**What is expected:**
According to the review of Café Central, on what street in El Paso is the restaurant located?

**Text shown:**
>>

Café Central (109 North Oregon Street, El Paso)

Café Central

Café Central certainly looks the part: servers clad in classical waiting garb, tasteful (albeit outdated) décor, old favorites playing in the background, verbose yet diminutive menu set in leather covers… Everything you’d schematically expect to see in a fine-dining establishment. Patrons who know better, however, will not be fooled. (Incidentally, “better” is just a few steps away, at Anson Eleven’s second story restaurant.) To those unversed in genuine fine-dining, make no mistake: Café Central is all appearance and no substance, the mass-market version of fine-dining that safely caters to people’s conceptions of what fine-dining is, as opposed to the formative version of fine-dining that, vanguard-like, seeks to shape people’s conceptions of what fine-dining can be.

My husband and I have visited Café Central on two occasions, once to confirm its status as an El Paso institution, and a second time to, well, give them a second chance at making us understand why exactly they’ve come to hold institutional status here in town. With one rousing exception, every dish we ordered on both of our times there left us, at best, unimpressed, and, at worst, frustrated: lackluster sauces, unevenly cooked seafood (i.e., varying wildly from moist and succulent to criminally overcooked), pasta so far past al dente it had to be returned to the kitchen… The list of grievances goes on an on.

<<

**Records supplied:**
>>

{"formula": "the reaction MoNCl3* + H* → MoNCl2* + HCl* on Mo/N-terminated β-Mo2N(001)", "xc": "r²SCAN+rVV10//rev-vdW-DF2", "remark": "this method puts whole depositions too far uphill", "reaction energy relative to isolated adsorbed species, without coadsorbate interactions [eV]": 2.29}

DFT results

Calculations on an O atom (bonded to 1 In and 2 Ga; 3.02 Å from the defect) at interstitial H (charge -1; as H on metal; nearest metals Zn at 1.7 Å, In at 1.9 Å, Ga at 2.9 Å, In at 3.1 Å and Ga at 3.5 Å) in a-InGaZnO4 model prepared by cooling at 270 K/ps with LAK on r2SCAN geometries (remark: such values missed their lab check; a learned potential made the glass; usually not the lowest form at this charge; includes a lasting rearrangement of the glass) yield an electric quadrupole coupling constant C_Q of the O-17 nucleus of 5.96 MHz.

DFT results

We ran LAK on r²SCAN geometries on an O atom (bonded to 1 In, 1 Ga and 1 Zn; 3.73 Å from the defect) at interstitial H (charge +1; as a hydroxyl; nearest metals Zn at 2.3 Å, Ga at 2.5 Å, In at 2.6 Å, Zn at 2.8 Å and In at 2.9 Å) in low-density a-InGaZnO₄ (ρ = 5.53 g/cm³) (remark: such values missed their lab check; a learned potential made the glass) and found that its oxygen-17 quadrupolar coupling C_Q is 4.79 MHz.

First-principles data

1. Fr2Li2Hg2TeSe3 in C2: r2SCAN+D3(BJ) calculated VBM–CBM gap 1.13 eV
2. In$_{2}$Al$_{3}$P$_{2}$Sb$_{3}$ in #160, on the lattice of In2Al3As2Sb3: r2SCAN+D4 calculated VBM–CBM gap 0.00 eV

<<

**Result of this task:**
North Oregon Street